» Work item
Three things to look up in the face recognition description:
(a) On which hardware does the network support training and evaluation?
(b) How many layers of neural network were successfully trained through the use of the ResNet unit?
(c) What does ResNet pass to the output so that the integrity of the information is protected?

Huawei_Technology
/
mindspore

# Contents

- [Face Recognition Description](#Face-Recognition-description)
- [Model Architecture](#model-architecture)
- [Dataset](#dataset)
- [Environment Requirements](#environment-requirements)
- [Script Description](#script-description)
    - [Script and Sample Code](#script-and-sample-code)
    - [Running Example](#running-example)
- [Model Description](#model-description)
    - [Performance](#performance)
- [ModelZoo Homepage](#modelzoo-homepage)

# [Face Recognition Description](#contents)

This is a face recognition network based on Resnet, with support for training and evaluation on Ascend910.

ResNet (residual neural network) was proposed by Kaiming He and other four Chinese of Microsoft Research Institute. Through the use of ResNet unit, it successfully trained 152 layers of neural network, and won the championship in ilsvrc2015. The error rate on top 5 was 3.57%, and the parameter quantity was lower than vggnet, so the effect was very outstanding. Traditional convolution network or full connection network will have more or less information loss. At the same time, it will lead to the disappearance or explosion of gradient, which leads to the failure of deep network training. ResNet solves this problem to a certain extent. By passing the input information to the output, the integrity of the information is protected. The whole network only needs to learn the part of the difference between input and output, which simplifies the learning objectives and difficulties.The structure of ResNet can accelerate the training of neural network very quickly, and the accuracy of the model is also greatly improved. At the same time, ResNet is very popular, even can be directly used in the concept net network.

» Information
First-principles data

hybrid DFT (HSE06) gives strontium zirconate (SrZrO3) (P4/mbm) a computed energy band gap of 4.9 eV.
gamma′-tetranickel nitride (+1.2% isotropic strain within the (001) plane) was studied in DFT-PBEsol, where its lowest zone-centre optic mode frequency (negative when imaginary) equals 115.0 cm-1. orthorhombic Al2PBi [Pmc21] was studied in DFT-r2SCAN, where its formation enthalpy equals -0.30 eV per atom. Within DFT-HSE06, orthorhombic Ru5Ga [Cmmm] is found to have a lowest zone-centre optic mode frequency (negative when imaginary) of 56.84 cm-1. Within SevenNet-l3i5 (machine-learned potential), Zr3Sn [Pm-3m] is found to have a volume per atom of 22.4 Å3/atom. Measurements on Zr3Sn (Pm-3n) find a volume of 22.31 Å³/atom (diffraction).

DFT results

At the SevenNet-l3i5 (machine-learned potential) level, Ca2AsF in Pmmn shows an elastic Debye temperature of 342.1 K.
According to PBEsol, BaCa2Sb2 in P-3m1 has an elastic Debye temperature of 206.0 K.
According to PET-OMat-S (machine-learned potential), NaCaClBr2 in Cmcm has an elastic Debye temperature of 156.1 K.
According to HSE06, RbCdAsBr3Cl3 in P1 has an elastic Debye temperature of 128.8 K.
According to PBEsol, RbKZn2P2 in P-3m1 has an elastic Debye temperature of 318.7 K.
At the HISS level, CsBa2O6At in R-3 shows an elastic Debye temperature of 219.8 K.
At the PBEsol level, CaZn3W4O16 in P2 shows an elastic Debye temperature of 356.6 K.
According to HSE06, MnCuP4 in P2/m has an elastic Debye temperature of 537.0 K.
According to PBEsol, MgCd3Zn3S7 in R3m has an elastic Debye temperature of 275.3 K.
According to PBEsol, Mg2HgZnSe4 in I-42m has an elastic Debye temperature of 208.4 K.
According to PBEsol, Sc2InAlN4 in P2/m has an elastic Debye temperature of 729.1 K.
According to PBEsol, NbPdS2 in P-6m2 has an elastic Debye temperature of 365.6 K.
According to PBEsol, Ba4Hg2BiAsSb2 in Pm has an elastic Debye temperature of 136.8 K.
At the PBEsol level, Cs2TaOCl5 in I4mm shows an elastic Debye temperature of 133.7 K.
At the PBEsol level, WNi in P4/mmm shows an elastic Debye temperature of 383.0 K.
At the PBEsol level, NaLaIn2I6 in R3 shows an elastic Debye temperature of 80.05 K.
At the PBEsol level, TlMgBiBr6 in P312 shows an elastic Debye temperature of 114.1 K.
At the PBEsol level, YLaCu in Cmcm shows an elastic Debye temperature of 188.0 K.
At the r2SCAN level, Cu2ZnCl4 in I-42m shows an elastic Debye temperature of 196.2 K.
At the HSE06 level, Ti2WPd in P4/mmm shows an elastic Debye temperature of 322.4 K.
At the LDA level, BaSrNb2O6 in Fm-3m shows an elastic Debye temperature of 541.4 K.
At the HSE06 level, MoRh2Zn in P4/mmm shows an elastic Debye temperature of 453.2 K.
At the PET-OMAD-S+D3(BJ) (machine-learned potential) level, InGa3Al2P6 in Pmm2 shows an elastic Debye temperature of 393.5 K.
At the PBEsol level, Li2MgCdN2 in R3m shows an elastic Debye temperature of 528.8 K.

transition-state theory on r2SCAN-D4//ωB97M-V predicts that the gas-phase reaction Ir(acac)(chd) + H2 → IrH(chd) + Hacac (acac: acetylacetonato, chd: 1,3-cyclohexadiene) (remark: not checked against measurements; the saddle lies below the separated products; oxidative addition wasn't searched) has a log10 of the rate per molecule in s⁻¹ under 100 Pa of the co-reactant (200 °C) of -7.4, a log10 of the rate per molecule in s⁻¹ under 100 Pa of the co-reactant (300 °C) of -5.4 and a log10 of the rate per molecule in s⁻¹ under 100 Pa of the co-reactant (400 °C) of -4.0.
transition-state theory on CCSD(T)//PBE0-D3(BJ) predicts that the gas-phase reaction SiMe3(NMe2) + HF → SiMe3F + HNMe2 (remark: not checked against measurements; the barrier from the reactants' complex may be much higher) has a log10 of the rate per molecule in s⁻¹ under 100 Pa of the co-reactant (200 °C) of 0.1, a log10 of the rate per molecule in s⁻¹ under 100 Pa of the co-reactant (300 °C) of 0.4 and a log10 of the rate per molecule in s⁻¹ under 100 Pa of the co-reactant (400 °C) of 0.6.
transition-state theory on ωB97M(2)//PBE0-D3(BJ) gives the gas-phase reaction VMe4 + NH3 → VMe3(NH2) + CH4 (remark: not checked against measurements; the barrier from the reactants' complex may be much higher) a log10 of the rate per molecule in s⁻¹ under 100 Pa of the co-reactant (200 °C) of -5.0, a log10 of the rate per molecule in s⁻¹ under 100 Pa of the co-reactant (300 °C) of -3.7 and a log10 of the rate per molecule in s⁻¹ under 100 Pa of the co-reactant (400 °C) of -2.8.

» Answer for the task
(a) Ascend910
(b) 152
(c) The input information